I went shopping early that morning at the bustling outdoors organic market on Boulevard Raspail, a short distance away. Besides the rotisserie chicken, I bought buttery golden potatoes, kind of like home fries, the makings of a salad, a couple pieces of cheese, fresh berries and a few wedges of watermelon.
Walking about, I spotted racks of spareribs, platters of pig’s feet, or trotters, covered with gleaming aspic and decorated with slivers of carrots and tarragon leaves, plus ears of fresh corn, which the French used to grow as feed for chickens but now also grow for the table. My eye also caught Savoy cabbage that was as green as collards, pink-speckled fresh peas in the shell that reminded me of the cranberry variety we grew down South.
Lisa arrived in the early afternoon bearing two bottles of delightful rosZ wine, macaroons and a small bag of madeleines, those lovely oval little cakes made immemorial by writer Marcel Proust in “Remembrances of Things Past.”
The afternoon soon slipped toward dusk. At dinner’s end I bit into one of the fragrant madeleines and was flooded with memories. For the life of me, the light-textured little cakes reminded me of Mama’s teacakes, an old Southern specialty, on the other side of the world.

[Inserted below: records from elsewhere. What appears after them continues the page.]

ML estimates for real and hypothetical materials (not calculations):

Compound; Symmetry; Theory; Estimated electronic band gap [eV]
Sr3TeS2; C2; ML-HSE06; 2.83
rhombohedral KSeH; R3m; ML-HSE06; 3.78
monoclinic GdNi3O6; Pm; ML-HSE06; 1.28
monoclinic RbInTi(PO4)2(SO4); Cc; ML-HSE06; 4.32
tetragonal KSnNbO5; P-42_1m; ML-HSE06+D3; 4.34
orthorhombic CsGdHgS3; Cmcm; ML-HSE06; 2.97
orthorhombic K2Th2S5; Cmce; ML-HSE06; 2.12
hexagonal RbTaMoO6; P6_3mc; ML-QSGW; 5.95
orthorhombic ScIrSeS2; Pnma; ML-G0W0 with spin-orbit coupling; 1.56
Li4O3; C2/c; ML-HSE06; 5.06
monoclinic Sr3LaWN5; P2_1; ML-HSE06; 2.70
orthorhombic ReCd11As24; C222; ML-G0W0 with spin-orbit coupling; 0.53
trigonal LiAlGaZr2N5; P3m1; ML-HSE06; 2.07
rhombohedral Tl2SrMgCl6; R-3; ML-HSE06; 5.33
triclinic Cs2KNa2GaBr6; P-1; ML-HSE06; 4.38
Ca2Sn3GeSe8F4; C2/m; ML-HSE06; 1.50
monoclinic Pb2Bi2O7; C2/m; ML-GW (G0W0@r2SCAN); 1.90
monoclinic C12H18N4; P2_1/c; ML-HSE06; 4.03
monoclinic LaScNF3; C2/m; ML-HSE06; 3.62
monoclinic lithium superoxide; C2/c; ML-HSE06+D3; 2.37
CsLiPuBr5; C2/c; ML-HSE06; 3.36
monoclinic C6H7NS; Pc; ML-HSE06; 4.00
tetragonal Mn4GeSe2; I4/mmm; ML-HSE06; 1.51
cubic Li2RuNbS6; Fm-3m; ML-HSE06; 0.00
orthorhombic SrCe2EuO6; Pmn2_1; ML-HSE06; 0.85
monoclinic Sr2HgOsO8; C2/m; ML-HSE06; 1.63
rhombohedral HgGa2Te2; R-3m; ML-HSE06; 0.97
cubic B24Ga7SbP32; P-43m; ML-HSEsol; 0.60
trigonal HfGe2O6; P-31m; ML-HSE06; 5.81
cubic Rb4MgU3O12; Im-3m; ML-HSE06; 3.87
triclinic (NO2)Zr4(NO3)(AsO4)(TeO4)F11; P1; ML-HSEsol; 4.40
trigonal CsPtIO6; P312; ML-HSE06; 3.77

Following is a favorite recipe rendition of that sweet memory:
MADELEINES
Makes 24 three-inch madeleines
1 1/2 sticks unsalted butter plus 2 to 3 tablespoons butter, softened
1 teaspoon grated lemon peel
1/4 to 1/2 teaspoon ground nutmeg
1 teaspoon vanilla extract
1 1/4 cups bleached, all-purpose flour
1/2 teaspoon baking powder
3 large eggs at room temperature
3/4 cup sugar
1/8 teaspoon salt
1. Place the 1 1/2 sticks butter in a small heavy saucepan or skillet and melt over low heat. Stir in the lemon peel, nutmeg and vanilla extract, mixing well. Remove the pan from the heat, set aside and cool the butter completely.
2. Sift together the flour and baking powder and set aside.

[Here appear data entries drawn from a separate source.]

Neural-network predictions for known or invented materials (not simulated directly).

We ran ML-DFT-r2SCAN on CaNiIrP2 (calcium nickel iridium phosphide) (space group I-4m2, tetragonal) and found that its shear modulus of elasticity is 61 GPa.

ML estimates for possibly hypothetical materials:

With ML-r²SCAN, we obtain for Bi6GaZrSbO15 (space group P42nm) a static εr of 46.9.

Calculations on Si0.78125Ge0.21875/Si0.875Sn0.125 on Si0.8125Ge0.1875(110) with ML-HSE06+SOC (remark: this method failed a lab check) yield a band offset VBM(first layer) − VBM(second layer) of -0.29 eV.

With ML-r2SCAN+rVV10, we obtain for Bi3MgGa (space group Pbcm) an ωp of 4.34 eV.

Calculations on the (100) surface of Y2CdO4 (space group Cmce) (from the bulk band edges) with ML-r²SCAN yield an ionization energy of 5.77 eV.

Calculations on CaSrMg4N4 (space group P-3m1) with ML-DD-RSH-CAM with spin-orbit coupling yield an estimated E_gap of 3.49 eV.

Calculations on NbLu2I6 (space group Fm-3m) with ML-r2SCAN+rVV10 yield a me* of 1.52 m₀.

With ML-r²SCAN, we obtain for Al2AgCa5 (space group I4/mcm) an ωp of 2.50 eV.

Calculations on the (101) surface of TlTiO(PO4) (space group Pnna) with ML-r2SCAN+rVV10 yield a surface formation energy of 0.73 J m-2.

With an ML model of the study of adsorption in HSE06+D4 (starting from r2SCAN+rVV10's structures), we obtain for the Ni2CoCa2P3 (001) surface (space group Immm) an O adsorption energy (HSE06+D4) of -0.91 eV.

Calculations on strontium incorporated on the silver sublattice in InCd2AgSe4 (space group I-42m) with ML-r2SCAN+rVV10 with HSE06 band edges (remark: further charges may be stable) yield a (1+/0) CTL above the VBM of 1.18 eV.

Calculations on InRh4S8 (space group F-43m) with ML-r²SCAN yield an estimated E_gap of 0.00 eV.

Calculations on Rh7Y4Si6 (space group Im-3m) with ML-r²SCAN yield a ΔEf of -1.07 eV/atom.

Calculations on a RuSb/diamond(100) stack with ML-r²SCAN yield an interface energy per unit area of 4.22 J m-2.

Calculations on P4/mmm BaNb7O9(001) deposited on Fm-3m HfAs(100) with ML-r2SCAN+rVV10 (remark: this method failed a lab check) yield a work of separation of 1.22 J m-2.

Calculations on the P4/nmm CaHCl(001)/P63/mmc MoSe2(0001) interface with ML-r2SCAN+rVV10 with HSE06 band edges yield a band offset VBM(film) − VBM(substrate) of -2.04 eV.

Calculations on SrCa(OH)2Cl2 (space group P3m1) with ML-r²SCAN yield a me* of 0.44 m₀.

3. Using the softened butter, generously butter two madeleine pans (see note) with large 3-inch molds and set aside.
4. Position an oven shelf in the middle of the oven. Preheat to 400 degrees. Combine eggs, sugar, salt in the bowl of a standing mixer fitted with a whisk or wire whip attachment. Beat on high speed until light and lemony and more than doubled in volume, 6 to 8 minutes. Scrape down sides of the bowl now and then with a rubber spatula. (Alternately, combine the eggs, sugar and salt in a three-quart bowl and use a hand-held electric mixer to beat for about 8 minutes, or until more than double in volume, scraping sides several times with spatula.) Set bowl on the counter and sift the flour over the beaten eggs. With the spatula, carefully fold into the batter, using only several strokes. Stir the melted butter briskly and pour over the batter. Then fold the butter into the batter until thoroughly blended, lifting the batter from the sides and bottom of the bowl. Don’t beat the batter after adding the flour.
5. With a rubber spatula, put a generous tablespoon of batter into molds of both pans. Dab leftover batter into each mold, dividing evenly.
6. Set one pan aside, away from oven. Place the other pan on the middle oven shelf and bake for 12-14 minutes, or until cakes are light golden on top, nut brown at edges and slightly shrunken away from the pan. Turn pan from front to back midway through baking. Remove and proceed with second pan, baking in the same manner.
7. Cool the baked pan of madeleines on a wire rack for a minute or so. Quickly remove cakes from the molds, running a thin metal spatula or knife around the edges.
8. If not eating immediately, rewarm madeleines in a 350-degree oven before serving. The cakes also freeze well.
Note: Madeleines bake best in tin-plated madeleine pans.